Even with lod 1, that should still be close up, hence only during flybys or close quarter combat should they kick in. Also don't use smart bumpmaps (ones with 128,128,128 background), instead use pure white background, you'll get a strong normal map right off the bat.
Well... That works only if you don't want to have any extrusions on the normal/height map. #808080 colour is good in the regard that it allows both indentations and extrusions - brighter is higher, darker is lower ground. What comes to actual strength of the normal map - the actual height information is not present any more in the normal map. It only tells what the slope of the surface is at the UV map's point, so the range of the elevation differences doesn't truly matter. What matters is the sharpness/blurryness of the details on the height map from which the normal is generated. The perceived elevation difference will be the result of the apparent slope angle of the surface and the slope's "length", so to speak.

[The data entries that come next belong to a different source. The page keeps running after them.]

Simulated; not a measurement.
{"formula": "CaAgBi", "space_group": "P6_3mc", "property": "point defect", "of": {"defect": "Te on Bi's site"}, "method": {"name": "r²SCAN+rVV10 supercell at one k-point, searched from several starting structures in PBEsol, corrected for its size, and set against HSE06's band edges", "program": "VASP 6.6.1, with our DFT code for the band edges and the permittivity, and pydefect 0.10.1 for the correction", "known_error": "Twenty donors' levels were 0.15 eV from measured ones on average, but the seven deeper than 0.1 eV were 0.4 off and the worst 1.4; formation energies were 0.5 eV off for Schottky and Frenkel pairs, nearly all in halides, and a like calculation of neutral oxygen vacancies was 0.8 eV off; those tests had no host whose gap r²SCAN closes."}, "notes": ["Charges from +1 to −1 were calculated, in a supercell of 48 atoms whose images lie 9.7 Å apart. There, at one mean-value k-point, away from Γ, VASP relaxed eleven defect structures with PBEsol, and then, with r²SCAN+rVV10, the best at each charge that the defect held. A relaxation stops, often at its first step in the second functional, once it is predicted to gain under 4 meV more in the first or 8 meV in the second, and that gain is counted. One that runs out of steps may have up to 50 meV left. The size correction (after Kumagai and Oba) uses a static permittivity of 27 to 34 by axis, from our DFT code's perturbation theory with r²SCAN. That functional gives this crystal a direct gap of only 0.12 eV, so the permittivity is a rough one, from a coarse k-mesh that avoids the points of high symmetry."], "caution": "Some of these results are doubtful; see the notes after them.", "values": {"host_band_gap_eV": 0.13, "stable_charges": [1, 0], "transition_levels": [{"charges": "+1/0", "above_valence_band_eV": 0.12, "below_conduction_band_eV": 0.0, "kind": "shallow donor"}], "formation_energy_with_fermi_level_at_valence_band_top_eV": {"+1": 1.6, "0": 1.72}, "formation_energy_with_fermi_level_in_mid_gap_eV": 1.66, "growth_for_these_energies": {"favours_the_defect": "most", "chemical_potentials_from_elements_at_0_K_eV": {"Te": -1.9, "Bi": 0.0}, "in_equilibrium_with": ["elemental Ag", "solid CaTe from the Materials Project"]}}, "structure": {"cell": {"a": 4.826, "c": 7.761}, "sites": [["Ca", "2a", 0, 0, 0], ["Ag", "2b", "1/3", "2/3", 0.1828], ["Bi", "2b", "1/3", "2/3", 0.7842]], "relaxed_in": "r²SCAN+rVV10", "starting_structure": "a calculated one from the Materials Project"}, "ground_state": {"method": "r²SCAN+rVV10", "program": "our DFT code", "energy_above_hull_meV_per_atom": 0, "magnetic_order": "none"}, "notes_on_the_results": {"notes": ["Aligned by the mean electrostatic potential, HSE06's valence-band top lies 0.10 eV below r²SCAN+rVV10's, and its conduction-band bottom 0.06 eV below r²SCAN+rVV10's, whose gap is 0.09 eV with the supercell's settings. Spin–orbit coupling is left out, and may narrow that gap by up to about 1 eV. Unless it is said below, a deep level stays put while those edges move, so its depth changes by that edge's shift.", "The level (+1/0) is shallow: no deeper state of its electron was found by a search that began in PBEsol, and a hydrogen-like model with a calculated band mass of 0.13 free-electron masses binds it by under 0.01 eV.", "At a charge of +1, it has 3 Ag at 2.93 to 2.99 Å and 6 Ca at 3.26 to 3.54 Å, where Bi had 4 Ag at 2.90 to 3.09 Å and 6 Ca at 3.25 to 3.55 Å (of which 1 Ag is now 3.70 Å away).", "At a charge of −1 the extra electrons spread widely from each of the search's usual starting structures that settled in PBEsol, whose conduction band lies too low. So four distorted starting structures were relaxed again at a k-point where that band lies 0.41 eV higher. None gave a settled structure with those electrons localised in the gap. A DX centre isn't ruled out.", "With the Fermi level at the valence-band top, the formation energy is 2.46 eV at a charge of −1. By these runs that charge is never stable, and in a larger cell the defect may not keep it.", "With so narrow a gap in r²SCAN the bands are far from parabolic, so the band mass is rough, and so is a shallow level's depth. Only the nearest neighbours are listed, so longer bonds may be left out.", "The remaining notes are on the crystal's structure and ground state.", "In r²SCAN+rVV10, a gap as narrow as this crystal's is often half the real one, or less.", "Spin–orbit coupling takes the ground state's density of states at the Fermi level from 0.00 to 0.04 per eV per atom."]}, "run_times": {"this_property": ["Our DFT code, r²SCAN single point, 2 runs (6 atoms): 6 s (75 k-points) and 9 s (320 k-points) on 4 vCPUs (AMD EPYC).", "Our DFT code, r²SCAN single point with band energies, 6 runs (6 atoms): from 9 s (196 k-points, bands at 3 k-points) to 20 s (196 k-points, bands at 88 k-points) on 4 vCPUs (AMD EPYC), summing to 73 s.", "Our DFT code, HSE06 single point with band energies, 4 runs (6 atoms, 144 k-points): from 43 s (bands at 2 k-points) to 2.6 min (bands at 13 k-points) on 16 vCPUs (AMD EPYC), summing to 8.4 min.", "Our DFT code, r²SCAN DFPT permittivity and Born charges with their ground state (6 atoms, 75 k-points): 3.6 min on 4 vCPUs (AMD EPYC).", "Our DFT code, r²SCAN DFPT Γ-point phonons with their ground state (6 atoms, 75 k-points): 12 min on 4 vCPUs (AMD EPYC).", "pydefect, finite-size charge corrections, 10 runs: 2 to 3 s each on 4 vCPUs, summing to 25 s.", "Its runs, timed or not, include those on the perfect crystal, and any on an element, but not those behind its hull of competing phases."]}}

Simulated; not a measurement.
{"formula": "BiScS3", "space_group": "P2_1/m", "property": "point defect", "of": {"defect": "Zr on Sc's site"}, "method": {"name": "HSE06 supercell at one k-point, with the atoms held where r²SCAN+rVV10 left them after a search in PBEsol, and corrected for its size", "program": "VASP 6.6.1, with our DFT code for the band gap and the permittivities, and pydefect 0.10.1 for the correction"}, "notes": ["Charges from +1 to −1 were calculated, in a supercell of 50 atoms whose images lie 10.0 Å apart. There, at one mean-value k-point, away from Γ, VASP relaxed ten defect structures with PBEsol, and then, with r²SCAN+rVV10, the best at each charge that the defect held. A relaxation stops, often at its first step in the second functional, once it is predicted to gain under 4 meV more in the first or 8 meV in the second, and that gain is counted. One that runs out of steps may have up to 50 meV left. The size correction (after Kumagai and Oba) uses a static permittivity of 13 to 47 by axis.", "Only the nearest neighbours are listed, so longer bonds may be left out.", "A shallow level's depth isn't the hybrid's own, since the model takes its mass and permittivity from the study in r²SCAN.", "The remaining notes are on the crystal's structure and ground state.", "Without spin–orbit coupling, the gap in r²SCAN+rVV10 of a compound of Pb, Bi or Po can be far wider than the real one, as it is in PbTe and Bi₂Te₃.", "With spin–orbit coupling a gap in r²SCAN+rVV10 is usually too narrow, so it needn't be nearer the real one than the gap without."], "caution": "Some of these results are doubtful; see the notes after them.", "values": {"host_band_gap_eV": 1.81, "stable_charges": [1, 0], "transition_levels": [{"charges": "+1/0", "above_valence_band_eV": 1.8, "below_conduction_band_eV": 0.01, "kind": "shallow donor"}]}, "structure": {"cell": {"a": 6.365, "b": 3.831, "c": 10.6, "beta": 103.85}, "sites": [["Bi", "2e", 0.1316, 0.25, 0.1599], ["Sc", "2e", 0.2622, 0.25, 0.5174], ["S", "2e", 0.5184, 0.25, 0.3557], ["S", "2e", 0.7262, 0.25, 0.9698], ["S", "2e", 0.9536, 0.25, 0.6301]], "relaxed_in": "r²SCAN+rVV10", "starting_structure": "a calculated one from the Alexandria database"}, "ground_state": {"method": "r²SCAN+rVV10", "program": "our DFT code", "energy_above_hull_meV_per_atom": 50, "magnetic_order": "none"}, "notes_on_the_results": {"notes": ["VASP then ran HSE06 on two of the defect's structures and on the perfect cell, with the atoms held. Those are the states that were stable in r²SCAN or might become so, with any other spin that lay lowest in PBEsol but that neither of the two could hold, and the hybrid hasn't tested any other charge. The valence-band top is the perfect cell's highest level, moved by r²SCAN's step from its k-point to the true top, and the gap of 1.8 eV is HSE06's by our DFT code. These values leave out spin–orbit coupling, which narrows the ground state's gap by 0.29 eV.", "As the Fermi level rises through the gap, the defect's charge goes from +1 to 0. (+1/0) is shallow: no deeper state of its electron was found, and a hydrogen-like model with a calculated band mass of 0.66 free-electron masses binds it by roughly 0.014 eV. No negative state was found to be stable in the gap.", "Counting from the valence-band top, the study from r²SCAN+rVV10's energies, in the same gap, has (+1/0) shallow, about 0.014 eV from the conduction-band bottom by a hydrogen-like model.", "At a charge of +1, it has 6 S at 2.52 to 2.64 Å, where Sc had 6 S at 2.53 to 2.64 Å.", "In HSE06 some of the charge is in a band at a charge of 0, so that state is left out.", "Where Zr has a partly filled d or f shell, its levels are less sure, since its structures and spins come from semilocal functionals, and a hybrid too can misplace such a shell. At a charge of −1 the extra electrons spread widely from each of the search's usual starting structures that settled in PBEsol, whose conduction band lies too low. So four distorted starting structures were relaxed again at a k-point where that band lies 0.54 eV higher. None gave a settled structure with those electrons localised in the gap. A DX centre isn't ruled out.", "These further numbers aren't settled. A state at a charge of 0 isn't counted, since some of the charge is in a band. If it is counted, then by HSE06's own states, at +1 and 0, (+1/0) lies 0.16 eV below the conduction-band bottom. The energy of so spread an electron depends on the cell. At its one k-point, the perfect crystal's lowest empty level lies 0.11 eV above the conduction-band bottom, and the electron gains up to 0.10 eV by exchange with itself."], "on_the_method": {"known_error": "Twenty donors' levels were 0.13 eV from measured ones on average, but the eight deeper than 0.1 eV were 0.3 off and the worst 1.2."}}, "run_times": {"this_property": ["Our DFT code, r²SCAN single point, 2 runs (10 atoms): 9 s (36 k-points) and 20 s (150 k-points) on 4 vCPUs (AMD EPYC).", "Our DFT code, r²SCAN single point with band energies (10 atoms, 36 k-points, bands at 101 k-points): 8 s on 16 vCPUs (AMD EPYC).", "Our DFT code, r²SCAN single point with band energies, 2 runs (10 atoms, 36 k-points): 10 s (bands at 24 k-points) and 13 s (bands at 10 k-points) on 4 vCPUs (AMD EPYC).", "Our DFT code, HSE06 single point with band energies (10 atoms, 60 k-points, bands at 1 k-point): 2.0 min on 16 vCPUs (AMD EPYC).", "Our DFT code, r²SCAN single point with band energies (10 atoms, 80 k-points, bands at 4 k-points): 11 s on 4 vCPUs (AMD EPYC).", "Our DFT code, r²SCAN DFPT Γ-point phonons, permittivity and Born charges with their ground state (10 atoms, 60 k-points, further k-points of its own for the field's response): 32 s on 16 vCPUs (AMD EPYC).", "pydefect, finite-size charge corrections, 10 runs: 2 to 3 s each on 4 vCPUs (AMD EPYC), summing to 24 s.", "Its runs, timed or not, include those on the perfect crystal, and the semilocal search for the defect's structures."]}}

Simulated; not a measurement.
{"formula": "Sc3RhC4", "space_group": "Immm", "property": "optical response and colour of a metal", "method": {"name": "r²SCAN", "program": "dft", "known_error": "In our tests on 21 metals, its reflectance near 633 nm missed the measured one by 4 percentage points in the median, but by 19 to 28 in copper, TiN and AuAl₂, and in an earlier test by 38 in VN."}, "notes": ["The spectrum is that of independent particles, without local fields or spin–orbit coupling. The free electrons' damping isn't calculated, but taken as 0.1 eV. The transitions between bands are smeared by 0.1 eV, and their lifetimes, which would smooth peaks and dips, are left out.", "A reflectance is a flat surface's at normal incidence, and the colour is that of its mirror reflection in daylight. They and ε are means over polarisations. The film is free-standing and has that mean ε, and the sunlight is AM1.5G. The sphere is far smaller than the wavelength, and a value for a range is a mean over photon energy.", "The lowest plasmon is taken as the first energy at which ε₁ rises through zero with an ε₂ under 2, or under 5 if that zero is sharp. The strongest peak of energy loss can lie far higher. Over 8 eV ε₁ often grazes zero, so the plasmon can be many eV wide, and another zero could have counted. Its energy hasn't been tested against measurement.", "The remaining notes are on the crystal's structure and ground state.", "A measured crystal that otherwise matches it is reported with a distortion to a lower symmetry, which the calculated one lacks."], "values": {"unscreened_plasma_energy_of_free_electrons_eV": 3.52, "least_unscreened_plasma_energy_over_polarisations_eV": 1.47, "polarisation_of_plasmon_and_onset": "along a", "lowest_plasmon_eV": 12.76, "interband_onset_eV": null, "reflectance_percent": {"450 nm": 41, "550 nm": 44, "633 nm": 42, "650 nm": 42}, "permittivity_at_633_nm": {"ε1": 9.7, "ε2": 17}, "interband_ε2": {"0.5 eV": 6.6, "0.75 eV": 6.9, "1 eV": 12, "1.25 eV": 14, "1.5 eV": 14, "2 eV": 18, "3 eV": 12, "5 eV": 9.0}, "colour_CIELAB": {"L*": 72, "a*": -1, "b*": 3, "C*": 3}, "sunlight_absorbed_by_an_opaque_piece_percent": 55, "daylight_through_a_10_nm_film_percent": 28, "width_of_hyperbolic_range_eV": 0.51, "absorption_of_a_small_sphere_in_water_um2_per_um3": {"400 to 700 nm": 13, "700 to 1350 nm": 7.1}, "mean_interband_ε2_from_800_to_2500_nm": 11}, "structure": {"cell": {"a": 3.393, "b": 4.473, "c": 12.209}, "sites": [["Sc", "2a", 0, 0, 0], ["Sc", "4j", 0.5, 0, 0.3108], ["Rh", "2c", 0.5, 0.5, 0], ["C", "8l", 0, 0.3394, 0.3713]], "relaxed_in": "r²SCAN", "starting_structure": "a calculated one from the Materials Project"}, "ground_state": {"method": "r²SCAN", "program": "dft", "energy_above_hull_meV_per_atom": 0, "magnetic_order": "none"}, "notes_on_the_results": {"notes": ["The free electrons' plasma energy is 3.52 eV (4.2 along a, 4.2 along b and 1.5 along c). The plasmon is given for light polarised along a, where the crystal conducts best. That polarisation's ε₁ first rises through zero at 1.18 eV, but with an ε₂ of 6.9 that is too damped to count as a plasmon. The lowest zero that is sharp, or has little loss, is the plasmon at 12.76 eV.", "Up to 8 eV, the mean ε₂ of the transitions between bands has a local peak of 19 at 2.1 eV. For light polarised along a, the ε₂ of the transitions between bands is already over 1 at 0.3 eV, the lowest energy that is looked at, so no onset is given. A clear window, in which it stays under 1 just above the plasmon, is looked for only where the plasmon lies under 5 eV.", "At 633 nm, by axis, ε is 4.3 + 8.6i along a, 16 + 33i along b and 8.7 + 9.8i along c. Depending on the polarisation, it reflects 34% along a, 57% along b and 36% along c, a contrast of 24 points by the unrounded values.", "The absorption of a small sphere of it in water has no strong, clear peak between 0.5 and 5 eV, but rises to 45 μm² per μm³ by 5 eV. The sphere's plasmon needs ε₁ near −3.5 and a small ε₂.", "From 0.39 eV to 0.90 eV the crystal is hyperbolic: ε₁ is negative for one polarisation and positive for another, and in both larger in size than ε₂. The loss matters least at 0.75 eV, where ε is −16 + 7.4i along a, −9.0 + 12i along b and 22 + 10i along c. Its lower end is set by the positive ε₁, where ε is 11 + 11i along c. Its upper end is set by the negative ε₁, where ε is −6.6 + 7.0i along a."]}, "run_times": {"this_property": ["r²SCAN single point with independent-particle optics (8 atoms, 800 k-points, 51 empty bands): 11 min on 4 vCPUs (AMD EPYC)."]}}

For example, if the normal map tells the engine that on some location you have ten pixels of 45-degree rising slope from the nominal level, then it appears to the viewer that the elevated part will appear to be about ten pixels higher than the nominal level. Similarly, if the angle of the surface in the normal map is, say, 80 degrees from normal, then the perceived elevation difference will be about 57 pixels worth... And if the height map isn't similarly aligned in terms of elevation difference, then things will look rather stupid when the angled edge of the panel seems to point to the elevated portion being higher or lower than the height map -generated parallax shift makes apparent. Having the increasing elevation on the actual sloped area of the height and normal maps to match is another can of worms...

The height map itself does, of course, have some limits on how much it can mimic the elevation differences, but it seems to me that it's balanced so that having pure white "upper" ground and pure black "lower" ground would result in a not-very-good looking end result.